8
$\begingroup$

Since the WAAS system utilizes stations at known, fixed locations on the ground to make determinations for positional correction, is there a loss in the precision or validity of that correction with an increase in altitude?

If there is, how does it scale? Is the loss in reliability of the correction linear, exponential, is it simply a negligible degradation, etc?

$\endgroup$
2
  • $\begingroup$ It would help if you could explain why you think that distance from the ground-based reference point in the vertical direction would affect reliability more than distance from the same reference in the horizontal direction. After all, an airplane is generally a half-dozen miles above the station at most, but could be dozens or even hundreds of miles away laterally.

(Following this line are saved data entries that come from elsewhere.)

# Simulated properties of LiErAlPbBr9, polymorph F1 (part 2 of 2)

The nominal charges in LiErAlPbBr9 are Li +1, Er +3, Al +3, Pb +2 and Br -1. A structure search gave the polymorphs and their orderings their names. “The learned potential” is the interatomic potential of that search. PET-MAD and PET-OMat are open learned potentials, and are named wherever they're used. These logs supplement a report on the compound, whose other calculations supply the inputs that aren't derived here.

F1-1, one ordering of polymorph F1, as relaxed in r²SCAN+rVV10 with no U, in fractional coordinates:
P1; a 7.010, b 7.427, c 15.976, α 84.1, β 79.4, γ 89.4
Li 0.465 0.186 0.283
Li 0.928 0.054 0.365
Er 0.378 0.878 0.480
Er 0.831 0.703 0.597
Al 0.524 0.551 0.100
Al 0.243 0.211 0.867
Pb 0.005 0.352 0.151
Pb 0.760 0.389 0.827
Br 0.810 0.025 0.220
Br 0.984 0.124 0.974
Br 0.505 0.024 0.870
Br 0.920 0.741 0.754
Br 0.636 0.541 0.230
Br 0.020 0.038 0.536
Br 0.568 0.199 0.431
Br 0.729 0.698 0.435
Br 0.181 0.549 0.534
Br 0.117 0.364 0.309
Br 0.480 0.872 0.641
Br 0.330 0.508 0.879
Br 0.263 0.736 0.098
Br 0.668 0.371 0.659
Br 0.276 0.879 0.324
Br 0.129 0.215 0.740
Br 0.444 0.249 0.091
Br 0.785 0.634 0.994
Li has 6 Br at 2.61–3.09 Å; Er has 6 Br at 2.71–2.82 Å; Al has 4 Br at 2.28–2.35 Å; Pb has 5 or 6 Br at 2.80–3.41 Å (uncounted ones from 3.46).
By those neighbours, the Li polyhedra share edges with one another and form chains; the Er polyhedra share edges with one another and form chains; no two Al share an anion; no two Pb share an anion. All the bonds between cations and anions together form sheets.

A calculation below may use another cell or other axes, or relax the structure again.

## Band edges against the vacuum of LiErAlPbBr₉, polymorph F1

### Set-up

The slabs are cut from polymorph F1, in its state F1-1, as DFT relaxed it. The slabs are those of the surface energies, with the same indices.

A crystal's levels have no zero of their own, so a slab ties them to the vacuum. A thin slab's own levels are moved by its faces and by confinement, so the crystal's edges are carried into it instead, by the potential at the cores of the atoms in its middle. The ionisation energy runs from the valence top to the vacuum, and the electron affinity from the conduction bottom. Both depend on the face, through its dipole.

### The crystal

In r²SCAN+rVV10 on a 4×3×2 mesh, VASP printed the potential at each atom's core, and the levels at the k-points of the two edges:

```
 average (electrostatic) potential at core
       1 -44.7907       2 -44.8044       3 -83.2525       4 -83.1822       5 -68.6970
       6 -69.5182       7 -69.5006       8 -69.1577       9 -69.7318      10 -69.3072
      11 -68.7149      12 -69.2968      13 -69.0368      14 -68.7266      15 -69.0522
      16 -69.6163      17 -69.3628      18 -69.1754      19 -68.7072      20 -69.5312
      21 -69.7429      22 -69.5267      23 -41.7629      24 -41.8902      25 -60.6530
      26 -60.9438

 k-point     1 :       0.0000    0.0000    0.0000
  band No.  band energies     occupation 
     92      -0.8288      2.00000
     93      -0.6756      2.00000
     94      -0.5668      2.00000
     95       3.7787      0.00000
     96       3.8493      0.00000
     97       4.0812      0.00000

 k-point    10 :       0.5000    0.0000    0.5000
  band No.  band energies     occupation 
     92      -0.7968      2.00000
     93      -0.7776      2.00000
     94      -0.6599      2.00000
     95       3.4930      0.00000
     96       3.7529      0.00000
     97       3.8977      0.00000
```

The highest filled level is −0.567 eV and the lowest empty one 3.493, on the crystal's own zero. The band structure of this state, which has more k-points and is given with its DFT results, found its top 0.000 eV above the mesh's, so at −0.567 eV, and a gap of 4.061.

### The (011) face

The slab has 52 atoms in 2 repeats of the crystal, and as cut is 13.5 Å thick. No thicker one was run in DFT.

This is VASP's electrostatic energy of an electron, averaged over planes, on the slab's own zero. Each pair is a height above the slab's middle in Å and the energy in eV.

```
−13.89 3.228; −13.39 3.228; −12.89 3.228; −12.39 3.228; −11.89 3.228; −11.39 3.228; −10.89 3.228; −10.39 3.228; −9.89 3.228; −9.39 3.226; −8.89 3.221; −8.39 3.192; −7.89 3.044; −7.39 2.263; −6.89 0.642; −6.39 −0.737; −5.89 −2.697; −5.39 −4.600; −4.89 −4.840; −4.39 −4.197; −3.89 −4.442; −3.39 −4.169; −2.89 −4.596; −2.39 −4.684; −1.89 −5.208; −1.39 −3.899; −0.89 −1.644; −0.39 −0.829; 0.11 −0.995; 0.61 −1.295; 1.11 −3.094; 1.61 −4.734; 2.11 −4.860; 2.61 −4.182; 3.11 −4.346; 3.61 −4.181; 4.11 −4.615; 4.61 −4.714; 5.11 −5.122; 5.61 −3.602; 6.11 −1.192; 6.61 0.225; 7.11 1.514; 7.61 2.826; 8.11 3.188; 8.61 3.258; 9.11 3.271; 9.61 3.274; 10.11 3.275; 10.61 3.275; 11.11 3.275; 11.61 3.275; 12.11 3.275; 12.61 3.275; 13.11 3.275; 13.61 3.275; 14.11 3.275
```

The vacuum level, read 1.5 Å from the cell's edge, is 3.228 eV below the slab and 3.275 above it. It changes by 0.000 eV over the next 0.7 Å inward.

The potential across the (011) slab in r²SCAN+rVV10, with the crystal's band edges placed on it.

VASP printed the potential at each atom's core, and the levels at the k-points of the slab's highest filled one and its lowest empty one:

```
 average (electrostatic) potential at core
       1 -48.2837       2 -48.2544       3 -48.2775       4 -48.2614       5 -86.6873
       6 -86.7275       7 -86.6551       8 -86.7331       9 -72.9781      10 -73.0132
      11 -72.6728      12 -72.5125      13 -72.9657      14 -72.7610      15 -72.1585
      16 -72.1121      17 -73.2086      18 -73.1292      19 -72.6573      20 -72.5402
      21 -72.8048      22 -73.0106      23 -72.1975      24 -72.1732      25 -73.1951
      26 -72.8378      27 -72.9722      28 -73.0010      29 -72.6324      30 -72.4781
      31 -72.9943      32 -72.7527      33 -72.1764      34 -72.1874      35 -73.2432
      36 -73.0770      37 -72.5605      38 -72.4674      39 -72.7169      40 -72.9733
      41 -72.1355      42 -72.2117      43 -73.2043      44 -72.8167      45 -45.3838
      46 -45.2513      47 -45.3421      48 -45.2261      49 -64.4701      50 -64.1138
      51 -64.4066      52 -64.1632

 k-point     1 :       0.0000    0.0000    0.0000
  band No.  band energies     occupation 
    186      -4.2229      2.00000
    187      -4.1724      2.00000
    188      -4.1248      2.00000
    189       0.2923      0.00000
    190       0.3100      0.00000
    191       0.3840      0.00000

 k-point     2 :       0.5000    0.0000    0.0000
  band No.  band energies     occupation 
    186      -4.2500      2.00000
    187      -4.2268      2.00000
    188      -4.1834      2.00000
    189      -0.0379      0.00000
    190       0.0251      0.00000
    191       0.2468      0.00000
```

The potential at each atom's core, in eV, is compared with that at the same site of the crystal. The atoms marked as inner give the shift between the two zeros, and the others show how far the face's influence reaches.

| Atom | Height (Å) | In the slab | In the crystal | Shift | Inner |
| --- | --- | --- | --- | --- | --- |
| Br 9 | −6.76 | −72.978 | −69.501 | −3.477 |  |
| Br 10 | −6.45 | −73.013 | −69.531 | −3.482 |  |
| Br 11 | −5.81 | −72.673 | −69.175 | −3.497 |  |
| Al 5 | −5.52 | −86.687 | −83.182 | −3.505 |  |
| Br 12 | −5.42 | −72.513 | −69.037 | −3.476 |  |
| Br 13 | −5.34 | −72.966 | −69.518 | −3.448 |  |
| Br 14 | −5.10 | −72.761 | −69.297 | −3.464 |  |
| Br 15 | −4.63 | −72.159 | −68.707 | −3.451 |  |
| Pb 49 | −4.51 | −64.470 | −60.944 | −3.526 |  |
| Br 16 | −4.29 | −72.112 | −68.697 | −3.415 |  |
| Er 45 | −3.92 | −45.384 | −41.890 | −3.494 |  |
| Br 17 | −3.65 | −73.209 | −69.743 | −3.466 |  |
| Er 46 | −3.52 | −45.251 | −41.763 | −3.488 |  |
| Br 18 | −3.37 | −73.129 | −69.616 | −3.513 |  |
| Li 1 | −3.11 | −48.284 | −44.804 | −3.479 |  |
| Li 2 | −2.76 | −48.254 | −44.791 | −3.464 |  |
| Br 19 | −2.57 | −72.657 | −69.158 | −3.500 | yes |
| Pb 50 | −2.52 | −64.114 | −60.653 | −3.461 | yes |
| Br 20 | −2.44 | −72.540 | −69.052 | −3.488 | yes |
| Br 21 | −2.02 | −72.805 | −69.307 | −3.498 | yes |
| Br 22 | −1.64 | −73.011 | −69.527 | −3.484 | yes |
| Br 23 | −1.63 | −72.198 | −68.715 | −3.483 | yes |
| Al 6 | −1.48 | −86.728 | −83.252 | −3.475 | yes |
| Br 24 | −1.33 | −72.173 | −68.727 | −3.447 | yes |
| Br 25 | −0.65 | −73.195 | −69.732 | −3.463 | yes |
| Br 26 | −0.21 | −72.838 | −69.363 | −3.475 | yes |
| Br 27 | 0.21 | −72.972 | −69.501 | −3.472 | yes |
| Br 28 | 0.63 | −73.001 | −69.531 | −3.470 | yes |
| Br 29 | 1.16 | −72.632 | −69.175 | −3.457 | yes |
| Al 7 | 1.49 | −86.655 | −83.182 | −3.473 | yes |
| Br 30 | 1.52 | −72.478 | −69.037 | −3.441 | yes |
| Br 31 | 1.63 | −72.994 | −69.518 | −3.476 | yes |
| Br 32 | 1.88 | −72.753 | −69.297 | −3.456 | yes |
| Br 33 | 2.36 | −72.176 | −68.707 | −3.469 | yes |
| Pb 51 | 2.45 | −64.407 | −60.944 | −3.463 | yes |
| Br 34 | 2.66 | −72.187 | −68.697 | −3.490 |  |
| Er 47 | 3.04 | −45.342 | −41.890 | −3.452 |  |
| Br 35 | 3.35 | −73.243 | −69.743 | −3.500 |  |
| Er 48 | 3.44 | −45.226 | −41.763 | −3.463 |  |
| Br 36 | 3.64 | −73.077 | −69.616 | −3.461 |  |
| Li 3 | 3.83 | −48.278 | −44.804 | −3.473 |  |
| Li 4 | 4.22 | −48.261 | −44.791 | −3.471 |  |
| Br 37 | 4.39 | −72.561 | −69.158 | −3.403 |  |
| Pb 52 | 4.44 | −64.163 | −60.653 | −3.510 |  |
| Br 38 | 4.55 | −72.467 | −69.052 | −3.415 |  |
| Br 39 | 4.95 | −72.717 | −69.307 | −3.410 |  |
| Br 41 | 5.33 | −72.135 | −68.715 | −3.421 |  |
| Br 40 | 5.33 | −72.973 | −69.527 | −3.447 |  |
| Al 8 | 5.52 | −86.733 | −83.252 | −3.481 |  |
| Br 42 | 5.62 | −72.212 | −68.727 | −3.485 |  |
| Br 43 | 6.39 | −73.204 | −69.732 | −3.472 |  |
| Br 44 | 6.77 | −72.817 | −69.363 | −3.454 |  |

The 19 inner atoms' mean shift is −3.471 eV, with a scatter of 0.013 about a slope that, if it went on, would drop 0.03 eV from the middle to a side.

So the crystal's valence top lies at −0.567 + (−3.471) = −4.038 eV on the slab's zero. The ionisation energy is 3.252 − (−4.038) = 7.290 eV, as the mean of 7.27 below and 7.31 above. The electron affinity is that less the gap, 7.290 − 4.061 = 3.229 eV.

At each point of the relaxation the driver returned the mean vacuum level and the held cores' mean potential, in eV.

| Point | Vacuum | Cores | Difference |
| --- | --- | --- | --- |
| 1 | 3.257 | −73.286 | 76.543 |
| 2 | 3.252 | −73.280 | 76.532 |

For both energies the error in eV is 0.013 for the inner cores' scatter, 0.031 for the field inside, 0.011 for the last step of the relaxation and 0.002 for the mesh, which combine as √(0.013² + 0.031² + 0.011² + 0.002²) = 0.035, with the mesh's taken from (001). The slab's highest filled level lies 0.09 eV below the crystal's valence top. Within the atoms' spheres it is 92% Br p and 6% Pb s, with 35% on the 38% of the atoms that lie within 2.5 Å of the outermost. The slab's lowest empty level lies 0.06 eV below the crystal's conduction bottom. Within the atoms' spheres it is 60% Pb p, 24% Br p and 5% Br d, with 75% on the 38% of the atoms that lie within 2.5 Å of the outermost.

The density of states in slices across the (011) slab in r²SCAN+rVV10, counting only what lies within the atoms' spheres, with each atom shared between its two nearest slices. It comes from a 2×1×1 mesh with each level broadened by a Gaussian of 0.1 eV, so edges are blurred and a wide band can show false dips. The colour scale is stretched at its low end, so that faint states show.

These are the states per eV and atom near the edges, by slices of height in Å. Energies are in eV from the crystal's valence top.

| Energy | −6.8 to −4.8 | −4.8 to −2.9 | −2.9 to −1.0 | −1.0 to 1.0 | 1.0 to 2.9 | 2.9 to 4.8 | 4.8 to 6.8 |
| --- | --- | --- | --- | --- | --- | --- | --- |
| −2.49 | 0.458 | 0.475 | 0.511 | 0.550 | 0.519 | 0.388 | 0.394 |
| −2.29 | 0.859 | 0.781 | 0.727 | 0.639 | 0.866 | 0.641 | 0.666 |
| −2.09 | 0.844 | 0.836 | 0.797 | 0.884 | 0.930 | 0.807 | 0.875 |
| −1.89 | 0.950 | 0.829 | 0.760 | 0.852 | 0.877 | 0.761 | 0.832 |
| −1.69 | 0.795 | 0.673 | 0.643 | 0.785 | 0.753 | 0.690 | 0.856 |
| −1.49 | 1.029 | 0.803 | 0.711 | 0.843 | 0.833 | 0.762 | 0.919 |
| −1.29 | 1.151 | 0.836 | 0.843 | 1.028 | 0.901 | 0.807 | 0.925 |
| −1.09 | 1.424 | 0.871 | 0.997 | 1.470 | 1.061 | 0.798 | 1.275 |
| −0.89 | 1.422 | 0.847 | 1.000 | 1.388 | 1.061 | 0.823 | 1.324 |
| −0.69 | 1.031 | 0.760 | 0.957 | 1.291 | 1.027 | 0.802 | 1.065 |
| −0.49 | 0.935 | 0.801 | 1.037 | 0.964 | 1.044 | 0.764 | 0.999 |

If the latter distance doesn't affect reliability, why would the former? Are you really asking strictly about altitude, or about distance generally? $\endgroup$ Commented Jun 2, 2020 at 22:27
  • $\begingroup$ The answer to that question is: because horizontal distance changes (on the surface) would tend to affect the straight line distance from a satellite less than moving upward but less as a satellite's orbit approaches the visible horizon from a given point on the surface. $\endgroup$ Commented Jun 2, 2020 at 23:52

1 Answer 1

6
$\begingroup$

Yes, but it is a fairly small error. Some of the major sources of GPS error are able to be "corrected" by WAAS. The WAAS stations are used to build a model to make these corrections. These corrections are most accurate near each station, and less so the further away from each station. A couple of the largest errors are due to Satellite clock error and ionosphere delay. Satellite clock error is "correctable" by WAAS and will only depend on the specific satellite so would not change with receiver location. (ie when using Satellite number 1, add 1 microsecond...). On the other hand the ionospheric delay is somewhat location specific (when receiving satellite number 1, while standing at position X, the atmosphere is delaying the signal by Y microseconds). For locations that are not at one of the WAAS ground stations an approximation for the the ionosphere delay must be used.
However, being at altitude is probably not going to change the error by much. I don't have data on how it scales.

$\endgroup$
2
  • 1
    $\begingroup$ A microsecond is 300 metres (~1000 ft), an insanely huge error for GPS. Normal error is in tens of nanoseconds at worst. $\endgroup$
    – Jan Hudec
    Commented Jun 2, 2020 at 21:39
  • $\begingroup$ This was meant simply as an example to explain the concept. An actual correction of 1 microsecond to GPS satellite number 1 should not be used for any air navigation. $\endgroup$
    – Adam
    Commented Jun 3, 2020 at 14:11

You must log in to answer this question.

Not the answer you're looking for? Browse other questions tagged .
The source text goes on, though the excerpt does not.